The Day the World Changed
The events of Tuesday, September 11, 2001, remain deeply etched in the collective American consciousness. While it impacted people of all ages, it remains, for those of my generation, the day our world changed. Many of us didn’t recognize it at the time, but life as we knew it was permanently altered following the attacks of that day.
It seems that many generations share such moments. In colonial America, the world changed following the Boston Massacre. Tensions were already running high when the world changed with the battle of Fort Sumter. The stock market crash of 1929 changed the world for those who immediately left the roaring 1920s and hit the brick wall of the Great Depression of the 1930s. Just over a decade later, the Japanese attack on Pearl Harbor changed the world for the Greatest Generation. The Civil Rights movement, the Kennedy assassinations, and the moon landing all marked the changing of the world throughout the 1960s. And the disintegration of the Soviet Union changed the world for those who grew up beneath the menacing shadow of the Cold War.
Each of these events decisively changed the zeitgeist of a generation, and 9/11 had the same effect on mine. We were the Nintendo Generation, free from the fears of war, living in a new era of prosperity, and stepping into a new millennium. We were coming of age at the height of the Information Age and on the precipice of technological wonders which previous generations could never have imagined. And then, at once, those hopes were decimated. We learned that there were people who hated us, just because we existed. Not only did they hate us, but they were determined to kill us. Our very existence and way of life were under attack. But from the ashes, we rose.
We embraced our families, friends, neighbors, and strangers, expressing a uniquely American love for our fellow man. We assisted first responders, donated blood, and rushed to recruiting offices around the country to enlist in our nation’s armed forces. When terrorists threatened America’s liberty and peace, the Nintendo generation put down our toys, picked up our guns, and responded to their violence with nearly two decades of war. Those who have lived through this conflict may carry their physical and psychological wounds for the rest of their lives. They will never again see the world they left behind on September 10, 2001.

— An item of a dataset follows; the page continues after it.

ML-r2SCAN+rVV10 predicts that Tl₂Sn₃I₈ (C2/m) has a heat of formation of -0.6 eV atom⁻¹. ML-HSE06 predicts that Ba₃Ga₂GeO₈ (P3̄m1) has an electronic part of the relative permittivity (ε_el) of 3.5. ML-r2SCAN+rVV10 gives Cs₃As₂Cl₉ (Pnma) an effective hole mass of 1.6 m₀. ML-HSE06 predicts that Ga₂TeF₄ (P2₁/c) has an electronic part of the relative permittivity (ε_el) of 3.6. ML-r2SCAN with hybrid band edges gives amorphous Ta0.9Ca0.1O2.35 on GaN (remark: a learned potential made the glass; this method failed a lab check) a ΔE_c (Ta₀.₉Ca₀.₁O₂.₃₅ relative to GaN) of 1.4 eV. ML-r2SCAN+rVV10 with HSE06 band edges gives cubic KBr(100) with a tetragonal CdSnP₂(101) overlayer a valence-band offset (CdSnP₂ minus KBr) of 2.2 eV. ML-GW (G0W0@r2SCAN) predicts that Li₂Lu₆Ti₇O₂₄ (P1) has a predicted bandgap energy of 5.1 eV. ML-r2SCAN+rVV10 with HSE06 band edges predicts that trigonal Er₂O₂Se(0001) with an orthorhombic Ag₃Sn(001) overlayer (remark: this method failed a lab check; 4f levels left out) has an E_c − E_F at the interface of 1.7 eV. ML-r2SCAN gives Ca10(PO4)6S (P-3) a bulk elastic modulus of 90 GPa. ML-r2SCAN predicts that amorphous N63Ta23Ga14 oxide (remark: a learned potential made the glass) has a static dielectric constant ε_0 of 10. ML-r2SCAN predicts that YOsO₄ (P2₁/c) has a heat of formation of -2.3 eV atom⁻¹. ML-r2SCAN+rVV10, quasi-harmonic to first order gives Sr₃SnGe₄Se₈ (P1̄) a direction-averaged linear expansion coefficient α_L(300 K) computed with the r2SCAN functional of 16 ppm/°C.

The world changed for everyone on September 11, 2001. We see it in skylines, airports, and other aspects of everyday life. For some, these changes are mere inconveniences, but for my generation, they are an ever present reminder of the way things used to be, the way things ought to be, and the way things may never be again. For us, September 11, 2001 marks the end of our innocence, the deferment of our dreams, and the end of the world as we knew it. Today, we remember what might have been if not for the malice of evil men on that clear September morning twenty years ago. Today, we reflect back on the day our world changed forever.